Law Firm and Legal Marketing: Know Your Prospects and Give Them the Information They Need

The first step in any good law firm or legal marketing strategy is to know your prospects. Who are the people you want to walk in the door, or pick up the phone and call you? Once you clearly define your ideal or average client you then need to consider what concerns are influencing them, what motivations are driving them to buy the product or service you’re offering.

This applies equally regardless of whether you’re selling hamburgers, widgets or legal services.

Once you know what their problems are, what they are looking for in a solution and how they want to buy that solution you can better engage with them, better demonstrate how you can meet their needs and…eventually sell them your service.

Its not a matter of talking about how good you are, its all about talking about what your prospects need – and building a rapport with them. You should spend much more time talking about how you can meet the prospects needs, how you’ve done this for other clients and less about your formal qualifications and listing lots of legal terms of services that the prospect won’t understand.

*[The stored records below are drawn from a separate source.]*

Relaxed structures: BaGaTaO5

Films of BaGaTaO5 were cut with (010) or (110) faces. Each has the bulk's composition, and bare surfaces. Indices refer to the conventional cell of the ordered crystal (C2/c). The in-plane lattice was held at the bulk's, and all atoms relaxed.

BaGaTaO5 (C2/c), relaxed in PBEsol:
{"group": "C2/c", "cell": {"a": 7.07, "b": 9.416, "c": 7.553, "beta": 114.04}, "sites": [["Ba", "4e", 0, 0.3307, 0.75], ["Ga", "4e", 0, 0.3111, 0.25], ["O", "4e", 0, 0.0547, 0.75], ["O", "8f", 0.0895, 0.1978, 0.098], ["O", "8f", 0.207, 0.4343, 0.4066], ["Ta", "4a", 0, 0, 0]]}

The (010) surface of BaGaTaO5 (C2/c), 9.4 Å film, relaxed in HSE06:
32
Lattice="7.5695 -0.0349 0 -2.9163 6.4911 0 0 0 21.4331" pbc="T T F"
O 2.058 2.416 6.504
O -1.19 4.057 6.504
Ba 1.892 -0.009 6.678
Ga 5.677 -0.026 7.066
O 6.617 1.304 7.444
O 1.821 5.134 7.444
O 4.219 3.219 7.927
Ta 2.324 2.999 8.186
Ta -1.456 3.475 8.186
O 0.434 3.237 8.755
O 2.447 1.239 8.95
O -1.579 5.235 8.95
Ba 5.677 -0.026 10.189
O 5.653 2.635 10.192
O 2.785 3.804 10.192
Ga 1.892 -0.009 10.266
O 0.459 0.576 11.241
Ba 0.434 3.237 11.244
Ga 4.219 3.219 11.167
O 0.41 5.898 11.241
O 3.664 1.972 12.483
O 4.774 4.467 12.483
O 5.677 -0.026 12.678
Ta 3.787 0.212 13.247
Ta 4.651 6.227 13.247
O 1.892 -0.009 13.506
O -0.506 1.906 13.989
O 1.374 4.567 13.989
Ga 0.434 3.237 14.367
Ba 4.219 3.219 14.755
O 4.053 0.794 14.929
O 4.385 5.644 14.929

The (010) surface of BaGaTaO5 (C2/c), 9.4 Å film, relaxed in PBEsol:
32
Lattice="7.5532 -0.0001 0 -2.8803 6.4567 0 0 0 21.4331" pbc="T T F"
O 2.053 2.416 6.505
O -1.157 4.04 6.505
Ba 1.888 0 6.707
Ga 5.665 0 7.102
O 6.643 1.322 7.479
O 1.807 5.135 7.479
O 4.225 3.228 7.922
Ta 2.335 3.004 8.193
Ta -1.439 3.453 8.193
O 0.448 3.228 8.77
O 2.47 1.238 8.952
O -1.574 5.219 8.952
Ba 5.665 0 10.187
O 5.665 2.639 10.193
O 2.784 3.818 10.193
Ga 1.888 0 10.272
O 0.448 0.59 11.24
Ba 0.448 3.228 11.246
Ga 4.225 3.228 11.161
O 0.449 5.867 11.24
O 3.643 1.99 12.481
O 4.806 4.466 12.481
O 5.665 0 12.663
Ta 3.778 0.225 13.241
Ta 4.671 6.232 13.241
O 1.888 0 13.511
O -0.53 1.906 13.954
O 1.426 4.55 13.954
Ga 0.448 3.228 14.331
Ba 4.225 3.228 14.726
O 4.06 0.812 14.928
O 4.389 5.645 14.928

The (010) surface of BaGaTaO5 (C2/c), 9.4 Å film, relaxed in r2SCAN:
32
Lattice="7.5554 0.0077 0 -2.8745 6.4723 0 0 0 21.4331" pbc="T T F"
O 2.053 2.443 6.503
O -1.15 4.033 6.503
Ba 1.889 0.002 6.656
Ga 5.667 0.006 7.064
O 6.643 1.315 7.458
O 1.816 5.169 7.458
O 4.229 3.242 7.914
Ta 2.339 3.006 8.193
Ta -1.435 3.47 8.193
O 0.452 3.238 8.768
O 2.478 1.241 8.949
O -1.574 5.235 8.949
Ba 5.667 0.006 10.158
O 5.659 2.662 10.193
O 2.8 3.822 10.193
Ga 1.889 0.002 10.259
O 0.46 0.582 11.24
Ga 4.229 3.242 11.174
O 0.444 5.895 11.24
Ba 0.452 3.238 11.275
O 3.641 2.003 12.484
O 4.818 4.481 12.484
O 5.667 0.006 12.665
Ta 3.78 0.238 13.24
Ta 4.679 6.246 13.24
O 1.889 0.002 13.52
O -0.525 1.929 13.976
O 1.428 4.548 13.976
Ga 0.452 3.238 14.369
Ba 4.229 3.242 14.777
O 4.065 0.801 14.93
O 4.394 5.683 14.93

The (110) surface of BaGaTaO5 (C2/c), 10.7 Å film, relaxed in HSE06:
32
Lattice="7.5696 -0.0197 0 -1.4582 5.731 0 0 0 22.1445" pbc="T T F"
O 5.184 2.72 6.62
Ba 5.489 5.194 6.624
O 1.689 0.977 6.74
O 0.969 3.863 7.131
Ga 1.34 5.588 7.689
O 4.581 0.204 7.872
Ta 1.275 2.307 8.11
O 7.044 1.543 8.232
Ta 5.122 2.123 8.333
O 3.173 2.54 8.553
O 5.625 3.951 9.004
O 1.851 0.189 9.307
O 0.939 3.194 9.853
Ga -0.462 4.409 10.03
Ba 3.339 4.657 10.314
O 5.213 1.5 10.378
Ba 0.975 1.523 11.83
O -0.899 4.681 11.766
Ga 4.775 1.772 12.114
O 3.375 2.986 12.291
O 3.92 0.261 12.837
O 6.258 2.21 13.14
O 1.14 3.641 13.592
Ta -0.809 4.058 13.811
O 4.839 4.618 13.912
Ta 3.038 3.873 14.035
O 1.191 0.246 14.272
Ga 2.973 0.593 14.456
O 3.345 2.318 15.014
O 2.625 5.204 15.404
Ba 6.394 0.967 15.52
O -0.871 3.461 15.525

The (110) surface of BaGaTaO5 (C2/c), 10.7 Å film, relaxed in PBEsol:
32
Lattice="7.5532 -0.0001 0 -1.4402 5.7086 0 0 0 22.1445" pbc="T T F"
O 5.239 2.717 6.621
O 1.719 0.98 6.746
Ba 5.56 5.177 6.664
O 0.96 3.853 7.142
Ga 1.39 5.568 7.706
O 4.62 0.193 7.881
Ta 1.309 2.3 8.133
O 7.072 1.533 8.279
Ta 5.155 2.118 8.344
O 3.211 2.549 8.552
O 5.651 3.962 9
O 1.89 0.226 9.336
O 0.995 3.209 9.877
Ga -0.423 4.412 10.035
Ba 3.382 4.641 10.315
O 5.236 1.501 10.382
Ba 0.939 1.531 11.83
O -0.915 4.671 11.762
Ga 4.744 1.76 12.109
O 3.325 2.962 12.267
O 3.871 0.237 12.809
O 6.223 2.21 13.144
O 1.109 3.622 13.593
Ta -0.835 4.054 13.8
O 4.802 4.638 13.865
Ta 3.011 3.871 14.012
O 1.14 0.27 14.264
Ga 2.93 0.604 14.439
O 3.36 2.319 15.003
O 2.601 5.192 15.399
Ba 6.314 0.995 15.481
O 6.634 3.454 15.524

The (110) surface of BaGaTaO5 (C2/c), 10.7 Å film, relaxed in r2SCAN:
32
Lattice="7.5554 0.0044 0 -1.4372 5.7299 0 0 0 22.1445" pbc="T T F"
O 5.259 2.7 6.603
Ba 5.573 5.204 6.613
O 1.756 0.993 6.746
O 0.995 3.879 7.132
Ga 1.41 5.593 7.709
O 4.631 0.204 7.888
Ta 1.334 2.324 8.117
O 7.101 1.546 8.27
Ta 5.181 2.132 8.331
O 3.234 2.566 8.546
O 5.692 3.973 8.971
O 1.904 0.212 9.328
O 1.008 3.229 9.856
Ga -0.405 4.426 10.026
Ba 3.432 4.666 10.337
O 5.259 1.539 10.401
O -0.934 4.659 11.744
Ba 0.893 1.532 11.807
Ga 4.731 1.772 12.119
O 3.317 2.969 12.289
O 3.859 0.256 12.816
O 6.188 2.23 13.174
O 1.091 3.633 13.599
Ta -0.856 4.066 13.814
O 4.78 4.656 13.874
Ta 2.991 3.874 14.028
O 1.132 0.264 14.257
Ga 2.915 0.606 14.435
O 3.331 2.319 15.013
O 2.569 5.205 15.399
Ba 6.308 0.998 15.532
O 6.622 3.502 15.541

One way of building rapport, particularly relevant to law firms, is to provide the potential client/customer with information that will help them make their buying choice or understand the problem they are facing

The reason this is particularly useful for service organisations is that often the client may have a limited understanding of the problem they face – and virtually no understanding of the solution they need.

There’s no strict rules about what this information may be. Just remember that it has to be something that is of value to them right now.

It might be a tip sheet on their problem, a guide to the processes involved or a free report that outlines how people in a similar situation have dealt with this problem. And, avoid the desire to talk too much about yourself in this type of document. This is an information exchange, a building of rapport – not your sales process.

To ensure you get value from the information you generate you should have some, however small, level of interaction between your business and the potential client. It shouldn’t be difficult for the prospect to get the information – simply visiting a particular web page, providing an email address, calling your office or completing a simple request form should be sufficient.

And remember, you’re not necessarily trying to get the person in the door straight way, this is an investment in future clients.